--- SELECTED PASSAGE ---
Scheduling ACE Operations (Beta)

ACE supports automated scheduling of table-diff operations through configuration settings in ace_config.py. This allows for regular consistency checks without manual intervention.

Configuration

In ace_config.py, you define jobs and their schedules in two separate lists:

# Define the jobs
schedule_jobs = [
    {
        "name": "t1",
        "cluster_name": "my_cluster",
        "table_name": "public.users"
    },
    {
        "name": "t2",
        "cluster_name": "my_cluster",
        "table_name": "public.orders",
        "args": {
            "max_cpu_ratio": 0.7,
            "batch_size": 1000,
            "block_rows": 10000,
            "nodes": "all",
            "output": "json",
            "quiet": False,
            "dbname": "mydb"
---
▶ WHAT YOU WILL DO
1. Using the selected passage on scheduling ACE operations, explain in one or two sentences why automated scheduling of table-diff operations is useful.
2. Answer these questions from the selected passage on scheduling ACE operations.
(a) In which file are the configuration settings for scheduling found?
(b) Which table name is given for the job named "t1"?
(c) What value does "block_rows" have in the job named "t2"?
--- THE DATA ---
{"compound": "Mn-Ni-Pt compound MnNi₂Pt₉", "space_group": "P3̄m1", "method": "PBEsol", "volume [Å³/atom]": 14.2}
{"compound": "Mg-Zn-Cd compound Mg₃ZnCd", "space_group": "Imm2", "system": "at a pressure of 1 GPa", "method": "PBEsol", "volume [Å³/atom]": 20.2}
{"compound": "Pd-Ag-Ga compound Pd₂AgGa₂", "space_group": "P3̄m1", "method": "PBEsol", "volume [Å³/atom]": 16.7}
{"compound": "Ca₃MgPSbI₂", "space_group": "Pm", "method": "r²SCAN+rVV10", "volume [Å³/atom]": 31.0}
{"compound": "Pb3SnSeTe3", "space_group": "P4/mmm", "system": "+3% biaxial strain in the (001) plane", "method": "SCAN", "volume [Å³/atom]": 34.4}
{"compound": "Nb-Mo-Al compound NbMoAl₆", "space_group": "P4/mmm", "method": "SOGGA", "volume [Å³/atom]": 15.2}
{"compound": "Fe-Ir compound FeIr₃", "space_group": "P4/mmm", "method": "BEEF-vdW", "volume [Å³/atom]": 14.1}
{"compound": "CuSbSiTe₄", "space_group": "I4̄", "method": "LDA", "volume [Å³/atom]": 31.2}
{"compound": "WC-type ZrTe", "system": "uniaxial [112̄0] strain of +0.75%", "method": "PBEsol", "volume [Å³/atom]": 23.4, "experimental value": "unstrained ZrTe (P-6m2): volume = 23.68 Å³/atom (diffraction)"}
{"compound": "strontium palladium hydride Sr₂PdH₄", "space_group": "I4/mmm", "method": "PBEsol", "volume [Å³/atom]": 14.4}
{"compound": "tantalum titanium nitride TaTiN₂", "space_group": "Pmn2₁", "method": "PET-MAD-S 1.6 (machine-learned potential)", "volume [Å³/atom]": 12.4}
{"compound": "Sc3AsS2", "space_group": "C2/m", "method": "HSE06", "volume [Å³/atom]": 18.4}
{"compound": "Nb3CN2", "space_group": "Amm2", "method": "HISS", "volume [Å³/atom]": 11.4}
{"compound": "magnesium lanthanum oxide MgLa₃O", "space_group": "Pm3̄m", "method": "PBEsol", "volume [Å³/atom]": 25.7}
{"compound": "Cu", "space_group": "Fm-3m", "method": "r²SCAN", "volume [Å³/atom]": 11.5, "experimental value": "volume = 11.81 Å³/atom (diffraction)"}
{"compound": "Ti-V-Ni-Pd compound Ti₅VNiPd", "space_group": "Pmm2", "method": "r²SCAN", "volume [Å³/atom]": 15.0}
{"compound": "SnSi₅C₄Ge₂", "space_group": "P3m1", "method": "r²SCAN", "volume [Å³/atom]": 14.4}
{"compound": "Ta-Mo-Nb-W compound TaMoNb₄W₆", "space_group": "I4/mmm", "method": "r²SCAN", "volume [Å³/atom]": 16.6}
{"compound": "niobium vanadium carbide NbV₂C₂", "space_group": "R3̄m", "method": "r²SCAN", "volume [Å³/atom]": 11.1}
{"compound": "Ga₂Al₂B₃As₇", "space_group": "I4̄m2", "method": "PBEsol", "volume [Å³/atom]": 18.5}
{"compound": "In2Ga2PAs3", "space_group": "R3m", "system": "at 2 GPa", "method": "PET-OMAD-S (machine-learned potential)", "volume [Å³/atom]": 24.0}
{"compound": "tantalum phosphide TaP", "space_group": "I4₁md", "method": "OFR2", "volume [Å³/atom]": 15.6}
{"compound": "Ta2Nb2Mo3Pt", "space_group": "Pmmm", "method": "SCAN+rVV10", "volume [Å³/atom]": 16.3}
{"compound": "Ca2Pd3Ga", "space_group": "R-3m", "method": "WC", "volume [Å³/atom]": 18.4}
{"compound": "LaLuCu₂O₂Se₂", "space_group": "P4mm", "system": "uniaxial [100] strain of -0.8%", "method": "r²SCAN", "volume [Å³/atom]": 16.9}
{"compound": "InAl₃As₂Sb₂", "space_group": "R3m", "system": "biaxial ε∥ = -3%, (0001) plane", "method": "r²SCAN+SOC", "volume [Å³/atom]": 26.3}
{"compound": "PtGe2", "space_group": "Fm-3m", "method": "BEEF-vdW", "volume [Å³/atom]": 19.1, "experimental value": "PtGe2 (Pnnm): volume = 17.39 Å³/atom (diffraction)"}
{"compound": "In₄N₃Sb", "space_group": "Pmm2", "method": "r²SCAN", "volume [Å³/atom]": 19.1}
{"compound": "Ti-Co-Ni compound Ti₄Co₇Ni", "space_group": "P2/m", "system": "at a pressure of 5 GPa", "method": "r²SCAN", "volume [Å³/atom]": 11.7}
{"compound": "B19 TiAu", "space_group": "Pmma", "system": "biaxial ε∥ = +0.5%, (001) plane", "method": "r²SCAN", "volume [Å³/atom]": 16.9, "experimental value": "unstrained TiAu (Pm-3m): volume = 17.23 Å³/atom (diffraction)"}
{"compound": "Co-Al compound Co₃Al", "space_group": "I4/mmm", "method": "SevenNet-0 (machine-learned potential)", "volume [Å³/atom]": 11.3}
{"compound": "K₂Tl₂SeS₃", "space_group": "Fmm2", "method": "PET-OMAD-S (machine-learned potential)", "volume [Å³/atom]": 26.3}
---
▶ ANSWERS
1. Automated scheduling of table-diff operations allows for regular consistency checks without manual intervention.

2.
(a) ace_config.py
(b) public.users
(c) 10000